Of Thee I Sing
By Barack Obama. Knopf Books for Young Readers, 2010. 40 pages. $17.99
When I was a kid, President Kennedy’s Profiles in Courage was inescapable—but though it seemed family-friendly, it wasn’t for kids. Inspirational, sure, and community-spirited in that innocuous football-game cheer kind of way, but also militaristically creepy and too struggle-heavy. And, of course, boring to read.
Barack Obama’s a savvier popular writer. Having done well with his inspirational books for grown-ups, he now moves smoothly into the children’s charts, targeting an audience he knows well from being a parent.
Of Thee I Sing is brilliantly structured and marketed. It’s titled in a personal way, as “A Letter to My Daughters.” It begins and ends with pictures of the Obama family’s pet dog. That tone, and the complementary colorful cheeriness of Loren Long’s illustrations in general, sets a gentle, comfortably down-to-earth context for book’s stirring examples of grand American heroism.
The briefly told stories of Helen Keller, Neil Armstrong, Billie Holiday, Albert Einstein, Cesar Chavez et al. (yeah, it’s quite a range) are introduced with affirmations about how special Barack’s (and by extension, everybody’s) children are. My own daughters took to it immediately.

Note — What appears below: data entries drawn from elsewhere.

La₂SnBr₂ (space group P3̄m1) | rev-vdW-DF2 | bulk modulus 24 GPa
Ag₂S (space group Cmcm) | GGA-PBEsol | bulk modulus 33 GPa
Ti2TaAl (space group P4/mmm) | PET-OMat-S (machine-learned potential) | bulk modulus 120 GPa
PbPdSe2O6 (space group C2/c) | SevenNet-l3i5 (machine-learned potential) | bulk modulus 36 GPa
Ag₅RhPt₂ (space group P3m1) | MACE-MPA-0 (machine-learned potential) | bulk modulus 124 GPa
Ti₄CoCu₃ (space group I4mm) | SevenNet-l3i5 (machine-learned potential) | bulk modulus 146 GPa
SrLiSb (space group P6₃/mmc) | GGA-PBEsol | bulk modulus 36 GPa
V2Au (space group C2/m) | GGA-PBEsol | bulk modulus 191 GPa
Fe₂Pt₅Ni₂Si (space group P4/mmm) | PET-OMat-S (machine-learned potential) | bulk modulus 194 GPa
CdZn₄S₂Se₃ (space group Imm2) | PET-OMat-S (machine-learned potential) | bulk modulus 57 GPa
Ga₆NPAs₄ (space group Pm) | MACE-MPA-0 (machine-learned potential) | bulk modulus 70 GPa
Ta₃GaC₂ (space group P6₃/mmc) | PET-OMAD-S (machine-learned potential) | bulk modulus 213 GPa
Cu9Hg2Ge (space group P4/mmm) | r²SCAN | bulk modulus 137 GPa
BeCu₃S₄ (space group P4̄3m) | GGA-PBEsol | bulk modulus 97 GPa
Li₃AsSe₄ (space group P4̄3m) | BEEF-vdW | bulk modulus 27 GPa
UPdCu₄ (space group F4̄3m) | MACE-MPA-0 (machine-learned potential) | bulk modulus 126 GPa
RbHSe (space group P21/m) | PET-MAD-S 1.6 (machine-learned potential) | bulk modulus 12 GPa
GeWF₆ (space group R3̄) | GGA-PBEsol | bulk modulus 12 GPa
Ca₄RhIn₃ (space group Pmm2) | SevenNet-l3i5 (machine-learned potential) | bulk modulus 33 GPa
SrPbCu₂As₂ (space group P3̄m1) | PET-MAD-S 1.6 (machine-learned potential) | bulk modulus 60 GPa
MoCr3Al2C2 (space group P3m1) | GGA-PBEsol | bulk modulus 203 GPa
HfFeGe (space group P63/mmc) | MACE-MPA-0 (machine-learned potential) | bulk modulus 129 GPa
LiCoC₂O₆ (space group R3̄) | HSE06 | bulk modulus 90 GPa
Ta₄ZrFe₅ (space group P4/mmm), P = 6 GPa | GGA-PBEsol | bulk modulus 246 GPa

According to HSE, Ag₁₆Hg₈CrSi₇O₃₂ [No. 1] has a computed bandgap of 1.1 eV.
According to HSE06, as a correction to r2SCAN+rVV10, a (112̄0) slab of TlGe₃SbTe₅ [No. 160] (remark: a learned potential puts a cut that couldn't be used 0.15 J/m² lower) has a HSE06 ionization potential of the most stable surface of 4.60 eV and an EA (HSE06) of 4.02 eV.
According to r2SCAN+rVV10, against HSE06's band edges, Zn on Si's site in Ag2CdSiTeSe3 [Cm] has an acceptor CTL w.r.t. VBM of 0.03 eV and an ionization energy of the deepest defect level, measured from the nearer band edge of 0.55 eV.
At the r²SCAN level, tantalum arsenide [No. 225] (NM calculation) shows a computed bandgap of 0.0 eV.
DFT results

- In₈P₄As₃Sb (Cm, No. 8), neutral V_In (site 6 of 8), vs. pure elements, 32 atoms/cell: BLYP (remark: doubtful: it includes the strain energy of another functional's geometry) E_form 2.44 eV
- HfZrSbAs (P3̄m1, No. 164), neutral Hf_Sb, vs. pure elements, 32 atoms/cell: DFT-r2SCAN E_form 5.04 eV
- Pb₂AuI₇ (P1̄, No. 2), neutral V_Pb, vs. pure elements, 30 atoms/cell: DFT-PBEsol E_form 2.92 eV
- Cd5Hg2ZnS8 (P1), neutral Cd interstitial, 32-atom cell, from the pure elements: PET-MAD-S 1.6 (machine-learned potential) E_form 0.77 eV
- Y₅Rh₂Pd (Fmmm, No. 69), neutral V_Pd, vs. pure elements, 32 atoms/cell: DFT-PBEsol (remark: doubtful: it relaxed to a cell whose proportions differ from the given one's by over 8%) E_form 2.54 eV
- MgLa2Ni4Ge3 (P-4m2), neutral Ni-on-La antisite, 30-atom cell, from the pure elements: DFT-r2SCAN E_form 4.11 eV
- SrCaSSe (R3m, No. 160), neutral V_S, vs. pure elements, 28 atoms/cell: DFT-HSE06 E_form 5.06 eV
- LaNi6Cu6 (C2/m), neutral Cu vacancy (site 2 of 3), 26-atom cell, from the pure elements: SevenNet-l3i5 (machine-learned potential) E_form 0.96 eV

A lot of people have expressed disappointment with Barack Obama’s pace in fixing every last thing that’s wrong with this country. Whenever it’s appropriate to look back at his legacy as a leader—and hopefully that time will be at least six years, not two years, from now—I think I’ll be remembering this positivist, uplifting, culturally astute and unassumingly education picture book as one of his quiet triumphs.